Last week my Board and I made the devastating decision to close one of our centres. It sustained massive water damage in the Spring and since we were ordered out the property management company have done NO repairs. Not one thing has been done. And so our temporary relocation time has run out with no solution from our Landlord or the Property Manager. The relocated space is too small and allocated to another program.......
4 staff displaced. 25 families given notice.
I delivered the news.
It sucked to say it.
It sucked to hear it.
It sucked to deal with all the fall out.
I cried many a tear late at night just to let it out .
When Allan put his arms around me one night and said "I got you"......I cried more...... but felt so reassured to have someone holding on to me as everything around me seemed in free fall.
Of course once I got through each step I got better perspective...... it was awful but it is recoverable.
We will go on.
Families and staff will cope.
But I am really hoping this week is better on all fronts!
Of course with all that my work/life balance has been WAY off.

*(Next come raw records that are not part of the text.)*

Relaxed surfaces of MnTi6Cu4Cd2 (I4/mmm)

Miller indices refer to the conventional cell with roughly a = 3.0 Å, c = 42.1 Å. A slab's termination, or an adsorbate's site, needn't be the most stable one. Unless it was free, the lattice is the bulk crystal's, which may come from another functional.

A (001) slab (2 Cd, 4 Cu, 1 Mn and 6 Ti atoms), relaxed in r2SCAN:
13
Lattice="3.061 0 0 0 3.061 0 0 0 33.5994" pbc="T T F"
Cd 0 0 7.393
Ti 1.531 1.531 9.407
Ti 0 0 11.189
Cu 1.531 1.531 12.645
Cu 0 0 13.921
Ti 1.531 1.531 15.392
Mn 0 0 16.8
Ti 1.531 1.531 18.208
Cu 0 0 19.678
Cu 1.531 1.531 20.954
Ti 0 0 22.411
Ti 1.531 1.531 24.192
Cd 0 0 26.206

A (001) slab with H added as an adsorbate (8 Cd, 16 Cu, 1 H, 4 Mn and 24 Ti atoms), relaxed in r2SCAN with the first 28 atoms held:
53
Lattice="6.122 0 0 0 6.122 0 0 0 33.5994" pbc="T T F"
Cd 0 0 6.143
Cd 3.061 0 6.143
Cd 0 3.061 6.143
Cd 3.061 3.061 6.143
Ti 1.531 1.531 8.157
Ti 4.592 1.531 8.157
Ti 1.531 4.592 8.157
Ti 4.592 4.592 8.157
Ti 0 0 9.939
Ti 3.061 0 9.939
Ti 0 3.061 9.939
Ti 3.061 3.061 9.939
Cu 1.531 1.531 11.395
Cu 4.592 1.531 11.395
Cu 1.531 4.592 11.395
Cu 4.592 4.592 11.395
Cu 0 0 12.671
Cu 3.061 0 12.671
Cu 0 3.061 12.671
Cu 3.061 3.061 12.671
Ti 1.531 1.531 14.142
Ti 4.592 1.531 14.142
Ti 1.531 4.592 14.142
Ti 4.592 4.592 14.142
Mn 0 0 15.55
Mn 3.061 0 15.55
Mn 0 3.061 15.55
Mn 3.061 3.061 15.55
Ti 1.532 1.531 16.959
Ti 4.59 1.531 16.959
Ti 1.53 4.592 16.956
Ti 4.592 4.592 16.956
Cu 0 0.01 18.431
Cu 3.061 0.006 18.428
Cu 0 3.051 18.431
Cu 3.061 3.055 18.428
Cu 1.56 1.531 19.721
Cu 4.562 1.531 19.721
Cu 1.553 4.592 19.687
Cu 4.569 4.592 19.687
Ti 0 3.077 21.122
Ti 0 6.106 21.122
Ti 3.061 3.086 21.213
Ti 3.061 6.098 21.213
Ti 1.468 1.531 22.89
Ti 4.654 1.531 22.89
Ti 1.433 4.592 23
Ti 4.689 4.592 23
Cd 3.061 0.008 24.871
Cd 3.061 3.053 24.871
Cd 0 0.037 25.202
Cd 0 3.024 25.202
H 0 1.531 26.459

A (001) slab with H added as an adsorbate (8 Cd, 16 Cu, 1 H, 4 Mn and 24 Ti atoms), relaxed in r2SCAN with the first 28 atoms held:
53
Lattice="6.122 0 0 0 6.122 0 0 0 33.5994" pbc="T T F"
Cd 0 0 6.143
Cd 3.061 0 6.143
Cd 0 3.061 6.143
Cd 3.061 3.061 6.143
Ti 1.531 1.531 8.157
Ti 4.592 1.531 8.157
Ti 1.531 4.592 8.157
Ti 4.592 4.592 8.157
Ti 0 0 9.939
Ti 3.061 0 9.939
Ti 0 3.061 9.939
Ti 3.061 3.061 9.939
Cu 1.531 1.531 11.395
Cu 4.592 1.531 11.395
Cu 1.531 4.592 11.395
Cu 4.592 4.592 11.395
Cu 0 0 12.671
Cu 3.061 0 12.671
Cu 0 3.061 12.671
Cu 3.061 3.061 12.671
Ti 1.531 1.531 14.142
Ti 4.592 1.531 14.142
Ti 1.531 4.592 14.142
Ti 4.592 4.592 14.142
Mn 0 0 15.55
Mn 3.061 0 15.55
Mn 0 3.061 15.55
Mn 3.061 3.061 15.55
Ti 1.531 1.531 16.958
Ti 4.592 1.531 16.958
Ti 1.531 4.592 16.958
Ti 4.592 4.592 16.957
Cu 0 0 18.431
Cu 3.06 0 18.43
Cu 0 3.06 18.43
Cu 3.06 3.06 18.424
Cu 1.552 1.552 19.707
Cu 4.568 1.552 19.705
Cu 1.552 4.568 19.705
Cu 4.568 4.568 19.704
Ti 6.12 6.12 21.094
Ti 3.061 3.061 21.241
Ti 6.119 3.06 21.169
Ti 3.06 6.119 21.169
Ti 1.463 1.463 22.944
Ti 4.655 1.46 22.95
Ti 1.46 4.655 22.95
Ti 4.656 4.656 22.955
Cd 3.057 3.057 24.846
Cd 3.055 0 24.99
Cd 0 3.055 24.99
Cd 6.121 6.121 25.335
H 0.027 0.027 27.066

Relaxed point defects in HfTi2N3 (I4/mmm)

Each is one defect in a periodic cell, named by the atoms that it adds and removes. Nearby atoms may have rearranged, and its site needn't be the most stable one. Unless it was free, the lattice is the bulk crystal's, which may come from another functional.

One interstitial H atom (HHf9N27Ti18), relaxed in r2SCAN with the lattice free:
55
Lattice="-9.2431 0 0 0 -9.2664 0 4.6216 4.6332 6.5465" pbc="T T T"
N -1.54 -7.721 0.003
N -1.54 -1.546 0.003
N -7.762 -4.633 0.091
N -4.561 -4.633 0.091
N -6.161 -6.184 2.178
N -3.081 -6.178 2.189
N 0.001 -6.178 2.189
N -6.161 -3.082 2.178
N -3.081 -3.089 2.189
N 0.001 -3.089 2.189
N -6.161 0 2.188
N -3.077 0 2.197
N -0.002 0 2.197
Ti -4.633 -4.633 2.277
Ti -1.54 -4.633 2.28
Ti 1.553 -4.633 2.277
Ti -4.62 -1.542 2.286
Ti -1.54 -1.546 2.277
Ti 1.54 -1.542 2.286
Ti -4.62 1.542 2.286
Ti -1.54 1.545 2.277
Ti 1.54 1.542 2.286
Ti -3.099 -6.157 4.247
Ti 0.019 -6.157 4.247
Ti -3.099 -3.109 4.247
Ti 0.019 -3.109 4.247
Ti -6.161 0 4.246
Ti -6.161 -6.143 4.261
N -4.615 -4.633 4.347
N -1.54 -4.633 4.343
N 1.535 -4.633 4.347
Ti -6.161 -3.124 4.261
N -1.54 -1.717 4.279
N -4.617 -1.536 4.343
N 1.537 -1.536 4.343
Ti -3.031 0 4.276
Ti -0.048 0 4.276
N -4.617 1.535 4.343
N 1.537 1.535 4.343
N -1.54 1.717 4.279
H -1.54 0 5.271
Hf -4.622 -4.633 6.54
Hf -1.54 -4.633 6.541
Hf 1.542 -4.633 6.54
N -3.077 -3.086 6.543
N -0.003 -3.086 6.543
Hf -4.621 -1.547 6.537
Hf -1.54 -1.526 6.515
Hf 1.541 -1.547 6.537
N 3.082 0 6.536
Hf -4.621 1.547 6.537
Hf -1.54 1.525 6.515
Hf 1.541 1.547 6.537
N -3.077 3.086 6.543
N -0.003 3.086 6.543

Relaxed structures: Al5B2N5P2

In Al5B2N5P2, every Al atom was replaced by Ga or In. Each began in the structure of Al5B2N5P2, and the atoms and the lattice relaxed within its symmetry.

Al5B2N5P2 (R3m), unstable to distortion according to a learned potential, relaxed in r2SCAN+rVV10 (VASP):
{"group": "R3m", "cell": {"a": 2.977, "c": 57.29}, "sites": [["Al", "3a", 0, 0, 0.0963], ["Al", "3a", 0, 0, 0.3414], ["Al", "3a", 0, 0, 0.6341], ["Al", "3a", 0, 0, 0.8087], ["Al", "3a", 0, 0, 0.927], ["B", "3a", 0, 0, 0.2236], ["B", "3a", 0, 0, 0.5126], ["N", "3a", 0, 0, 0.1331], ["N", "3a", 0, 0, 0.2793], ["N", "3a", 0, 0, 0.4231], ["N", "3a", 0, 0, 0.5718], ["N", "3a", 0, 0, 0.9863], ["P", "3a", 0, 0, 0.706], ["P", "3a", 0, 0, 0.8568]]}

Al5B2N5P2 (R3m), unstable to distortion according to a learned potential, relaxed in rev-vdW-DF2 (VASP):
{"group": "R3m", "cell": {"a": 2.987, "c": 57.024}, "sites": [["Al", "3a", 0, 0, 0.0957], ["Al", "3a", 0, 0, 0.3426], ["Al", "3a", 0, 0, 0.6348], ["Al", "3a", 0, 0, 0.8086], ["Al", "3a", 0, 0, 0.9272], ["B", "3a", 0, 0, 0.2233], ["B", "3a", 0, 0, 0.5118], ["N", "3a", 0, 0, 0.1321], ["N", "3a", 0, 0, 0.2795], ["N", "3a", 0, 0, 0.4215], ["N", "3a", 0, 0, 0.5713], ["N", "3a", 0, 0, 0.9871], ["P", "3a", 0, 0, 0.7079], ["P", "3a", 0, 0, 0.8567]]}

Ga5B2N5P2 (R3m), unstable to distortion according to a learned potential, relaxed in rev-vdW-DF2 (VASP) (doubtful: the result may have an error that comes from the set-up or the analysis):
{"group": "R3m", "cell": {"a": 3.038, "c": 59.751}, "sites": [["B", "3a", 0, 0, 0.2271], ["B", "3a", 0, 0, 0.5256], ["Ga", "3a", 0, 0, 0.0936], ["Ga", "3a", 0, 0, 0.3463], ["Ga", "3a", 0, 0, 0.638], ["Ga", "3a", 0, 0, 0.8056], ["Ga", "3a", 0, 0, 0.9295], ["N", "3a", 0, 0, 0.1273], ["N", "3a", 0, 0, 0.2861], ["N", "3a", 0, 0, 0.4164], ["N", "3a", 0, 0, 0.5519], ["N", "3a", 0, 0, 0.9939], ["P", "3a", 0, 0, 0.7128], ["P", "3a", 0, 0, 0.8459]]}

In5B2N5P2 (R3m), unstable to distortion according to a learned potential, relaxed in rev-vdW-DF2 (VASP) (doubtful: the result may have an error that comes from the set-up or the analysis):
{"group": "R3m", "cell": {"a": 3.151, "c": 70.586}, "sites": [["B", "3a", 0, 0, 0.2271], ["B", "3a", 0, 0, 0.5307], ["In", "3a", 0, 0, 0.1058], ["In", "3a", 0, 0, 0.3392], ["In", "3a", 0, 0, 0.6323], ["In", "3a", 0, 0, 0.8177], ["In", "3a", 0, 0, 0.9255], ["N", "3a", 0, 0, 0.1368], ["N", "3a", 0, 0, 0.2782], ["N", "3a", 0, 0, 0.3965], ["N", "3a", 0, 0, 0.5531], ["N", "3a", 0, 0, 0.9841], ["P", "3a", 0, 0, 0.7191], ["P", "3a", 0, 0, 0.854]]}

Ga5B2N5P2 (R3m), held on the lattice of Al5B2N5P2, relaxed in r2SCAN+rVV10 (VASP):
{"group": "R3m", "cell": {"a": 2.976, "c": 57.296}, "sites": [["B", "3a", 0, 0, 0.4891], ["B", "3a", 0, 0, 0.7761], ["Ga", "3a", 0, 0, 0.0713], ["Ga", "3a", 0, 0, 0.1914], ["Ga", "3a", 0, 0, 0.3622], ["Ga", "3a", 0, 0, 0.6529], ["Ga", "3a", 0, 0, 0.9049], ["N", "3a", 0, 0, 0.0112], ["N", "3a", 0, 0, 0.4336], ["N", "3a", 0, 0, 0.5823], ["N", "3a", 0, 0, 0.7207], ["N", "3a", 0, 0, 0.8699], ["P", "3a", 0, 0, 0.1458], ["P", "3a", 0, 0, 0.2886]]}

Ga5B2N5P2 (R3m), held on the lattice of Al5B2N5P2, relaxed in rev-vdW-DF2 (VASP):
{"group": "R3m", "cell": {"a": 2.987, "c": 57.026}, "sites": [["B", "3a", 0, 0, 0.2244], ["B", "3a", 0, 0, 0.5096], ["Ga", "3a", 0, 0, 0.0944], ["Ga", "3a", 0, 0, 0.3487], ["Ga", "3a", 0, 0, 0.6391], ["Ga", "3a", 0, 0, 0.8079], ["Ga", "3a", 0, 0, 0.9297], ["N", "3a", 0, 0, 0.129], ["N", "3a", 0, 0, 0.2802], ["N", "3a", 0, 0, 0.4162], ["N", "3a", 0, 0, 0.564], ["N", "3a", 0, 0, 0.99], ["P", "3a", 0, 0, 0.7138], ["P", "3a", 0, 0, 0.8529]]}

But I have managed to find moments to connect with my kids and Allan, to throw a ball for Spanner, visit Lindsay at her job, to catch a sunset or two, have some good food (and ice cream), celebrate a friends birthday at the beach, do a little shopping, send David into the wilderness (I have no idea where he is....more on that tomorrow), have a great first date with a new friend, check pulled pork pancakes off my TO DO list, had friends who showed up with beer, ate Hoppel Poppel, went to a new cafe in Bellingham that gave candy with the bill, wandered around Trader Joes, bought shoes (this alone deserves a whole post) and let my daughter drive my car for the first time.......
Did you hear what I just said.........
Lindsay drove for the first time today.
Like a pro.
Ok like a go kart pro......KIDDING...... she did so well - reversed, parked, used the indicator...... and I, I remained calm, did not poke a hole through the floor boards with my foot and did not pee my pants. I think I did well.
SO proud of her!
Life is full..... full of ups and downs, twisty corners, thorny patches, sunshine and love....
It's a grand adventure or nothing at all........ said someone.......and I agree!